[
https://issues.apache.org/jira/browse/PIG-2888?page=com.atlassian.jira.plugin.system.issuetabpanels:comment-tabpanel&focusedCommentId=13442974#comment-13442974
]
Julien Le Dem commented on PIG-2888:
------------------------------------
Awesome. Stop now or it will start to be negative soon.
Comments:
* There's a "pig.exec.nocombiner" that was not replaced by a constant.
* It would be nice to have a consistent way of getting booleans (and floats)
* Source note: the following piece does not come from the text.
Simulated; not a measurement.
{"formula": "Cs2Ba3(P2O7)2", "space_group": "P2_12_12_1", "property": "relaxed structure and ground state", "method": {"name": "revPBE", "program": "dft", "in_general": "The crystal is relaxed with density functional theory in a plane-wave PAW code, using revPBE, a GGA functional, with spin. DFT starts from a learned potential's guess (PET-MAD or PET-OMat) where that lies near the starting structure, and from the starting structure too where the guess goes far. A few collinear magnetic orders are tried wherever a moment survives, and the relaxation keeps the starting symmetry unless such an order lowers it. All this is at 0 K, for perfectly ordered crystals, without zero-point energy, spin–orbit coupling, a Hubbard U or long-range dispersion forces."}, "structure": {"cell": {"a": 9.149, "b": 10.109, "c": 19.24}, "sites": [["Cs", "4a", 0.084, 0.1921, 0.1254], ["Cs", "4a", 0.2325, 0.6648, 0.824], ["Ba", "4a", 0.0659, 0.0424, 0.5027], ["Ba", "4a", 0.0846, 0.1603, 0.8847], ["Ba", "4a", 0.2526, 0.6753, 0.1617], ["P", "4a", 0.0159, 0.8707, 0.0107], ["P", "4a", 0.1045, 0.9612, 0.7173], ["P", "4a", 0.119, 0.9528, 0.2952], ["P", "4a", 0.2196, 0.5792, 0.4969], ["O", "4a", 0.0005, 0.4913, 0.7216], ["O", "4a", 0.038, 0.298, 0.555], ["O", "4a", 0.0366, 0.49, 0.2263], ["O", "4a", 0.0458, 0.7715, 0.0699], ["O", "4a", 0.0819, 0.8226, 0.6866], ["O", "4a", 0.1114, 0.0718, 0.6621], ["O", "4a", 0.1187, 0.6981, 0.5094], ["O", "4a", 0.1225, 0.46, 0.4588], ["O", "4a", 0.1531, 0.9807, 0.3728], ["O", "4a", 0.1397, 0.9703, -0.003], ["O", "4a", 0.1606, 0.3958, 0.942], ["O", "4a", 0.1692, 0.8109, 0.2767], ["O", "4a", 0.2147, 0.4786, 0.0641], ["O", "4a", 0.2268, 0.0548, 0.2506]], "relaxed_in": "revPBE", "starting_structure": "a measured one from the Crystallography Open Database", "before_relaxation": {"space_group": "P2_12_12_1", "cell": {"a": 9.017, "b": 9.606, "c": 18.689}, "sites": [["Cs", "4a", 0.0827, 0.1917, 0.1283], ["Cs", "4a", 0.2325, 0.6683, 0.8304], ["Ba", "4a", 0.0671, 0.0263, 0.5092], ["Ba", "4a", 0.0837, 0.147, 0.8845], ["Ba", "4a", 0.2485, 0.6662, 0.163], ["P", "4a", 0.0193, 0.8733, 0.0101], ["P", "4a", 0.1033, 0.9589, 0.7141], ["P", "4a", 0.1192, 0.9559, 0.2944], ["P", "4a", 0.2122, 0.5924, 0.4945], ["O", "4a", 0.0076, 0.4829, 0.7265], ["O", "4a", 0.0327, 0.3072, 0.5587], ["O", "4a", 0.0329, 0.4915, 0.2318], ["O", "4a", 0.0467, 0.7639, 0.0676], ["O", "4a", 0.0872, 0.817, 0.68], ["O", "4a", 0.1141, 0.0754, 0.6603], ["O", "4a", 0.1149, 0.7193, 0.5041], ["O", "4a", 0.1158, 0.4661, 0.4591], ["O", "4a", 0.1437, 0.9924, 0.3729], ["O", "4a", 0.1456, 0.9754, 0.0007], ["O", "4a", 0.1679, 0.3882, 0.9384], ["O", "4a", 0.1747, 0.8087, 0.2803], ["O", "4a", 0.225, 0.4612, 0.0643], ["O", "4a", 0.2344, 0.0559, 0.2519]]}}, "values": {"volume_Å3_per_atom": 19.34, "density_g_per_cm3": 3.83, "formation_energy_eV_per_atom": -2.49, "band_gap_eV": 4.76, "least_direct_gap_eV": 4.76, "magnetic_order": "none"}, "measured": ["The calculation began from the structure of COD 7037898 (Li et al., Dalton Transactions, 2016, doi:10.1039/c5dt05026j)."], "notes_on_the_results": {"notes": ["Relaxed Cs₂Ba₃(P₂O₇)₂: space group P2_12_12_1, 92 atoms in the primitive cell, 19.34 Å³ per atom, 3.83 g/cm³", "Neighbours: Cs1 has 11 O at 3.07 to 3.69 Å [1 more O at 3.92 Å]. Cs2 has 10 O at 3.17 to 3.85 Å [1 more O at 4.03 Å]. Ba1 has 8 O (7 at 2.70 to 3.11 and 1 at 3.52 Å) [3 more O at 4.12 to 4.22 Å]. Ba2 has 7 O at 2.63 to 3.08 Å. Ba3 has 7 O at 2.71 to 3.04 Å [distorted BaO₇ pentagonal bipyramid]. P1, P2, P3 and P4 have 4 O at 1.53 to 1.68 Å. O1, O2, O4, O6, O10 and O13 have 1 P at 1.54 to 1.55 Å, 2 Ba at 2.70 to 3.11 Å and 1 Cs at 3.29 to 3.65 Å. O3 has 1 P at 1.53 Å, 1 Ba at 2.99 Å and 3 Cs (1 at 3.23, 1 at 3.61 and 1 at 3.68 Å). O5 has 1 P at 1.53 Å, 1 Ba at 2.63 Å and 2 Cs at 3.28 and 3.38 Å. O7 has 1 P at 1.53 Å, 2 Ba at 2.79 and 3.52 Å and 2 Cs at 3.19 and 3.69 Å. O8 and O14 have 2 P at 1.66 to 1.68 Å (130 to 133° apart) and 2 Cs at 3.07 to 3.42 Å. O9 has 1 P at 1.55 Å, 2 Ba at 2.70 and 2.80 Å and 2 Cs at 3.64 and 3.85 Å. O11 has 1 P at 1.54 Å, 2 Ba at 2.71 and 2.76 Å and 1 Cs at 3.60 Å. O12 has 1 P at 1.55 Å, 2 Ba at 2.71 and 3.08 Å and 1 Cs at 3.22 Å. The shortest Ba–P distance is 3.40 Å and Cs–P 3.57 Å.", "Formation energy: −2.490 eV per atom, from bcc Cs (space group Im-3m), bcc Ba (space group Im-3m), black P (space group Cmce; measured enthalpies usually start from red P or else from white P, which lies higher) and O₂ molecules.", "Magnetism: no moments survive from a start with parallel spins.", "Band gap (revPBE): 4.76 eV, direct, at Γ."]}, "run_times": {"this_calculation": ["The learned potential PET-MAD, first guess at the structure, which DFT may not use (92 atoms): 31 s on 4 vCPUs (AMD EPYC).", "revPBE single point, 2 runs (92 atoms): 1.8 min (24 k-points) and 1.9 min (8 k-points, spin-polarised) on 16 vCPUs (Intel Xeon).", "revPBE relaxation (92 atoms, 8 k-points, 8 steps): 64 s on 16 vCPUs (Intel Xeon).", "revPBE single point with band energies, 2 runs (92 atoms, 8 k-points): 39 s (bands at 4 k-points) and 4.2 min (bands at 33 k-points) on 16 vCPUs (Intel Xeon).", "Together these used 2.6 vCPU-hours."]}}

from the conf. Something like:
{noformat}
PigConfiguration.getBoolean(Properties p, key) {
return "true".equals(p.getProperty(key, "false"));
}
{noformat}
* some of the class description was still applicable
{noformat}
/**
* Do partial aggregation in map plan. It uses a hash-map to aggregate.
* ...
*/
public class POPartialAgg extends PhysicalOperator {
{noformat}
* what is the reason for this particular value?
{noformat}
private static final int MAX_LIST_SIZE = 1 << 13 - 1;
{noformat}
* It looks like this could be a HashSet as the value never gets used (but
there's no WeakHashSet so I gues I got my answer). It could be as well
WeakHashMap<POPartialAgg, ?>. Don't you want a visitor to just list them all
once and set the count? That way you would not have to worry about keeping a
reference on them.
{noformat}
private static final WeakHashMap<POPartialAgg, Byte> ALL_POPARTS = new
WeakHashMap<POPartialAgg, Byte>();
{noformat}
* +0.5 so that it is never 0 ? Math.min(1, ...) is more readable.
{noformat}
firstTierThreshold = (int) (0.5 + totalTuples * (1f - (1f / sizeReduction)));
secondTierThreshold = (int) (0.5 + totalTuples * (1f / sizeReduction));
{noformat}
* LOG.info() should be wrapped in if (LOG.isInfoEnabled()) { ... } for perf
* in aggregateSecondLevel() can't the processedInputMap be reused?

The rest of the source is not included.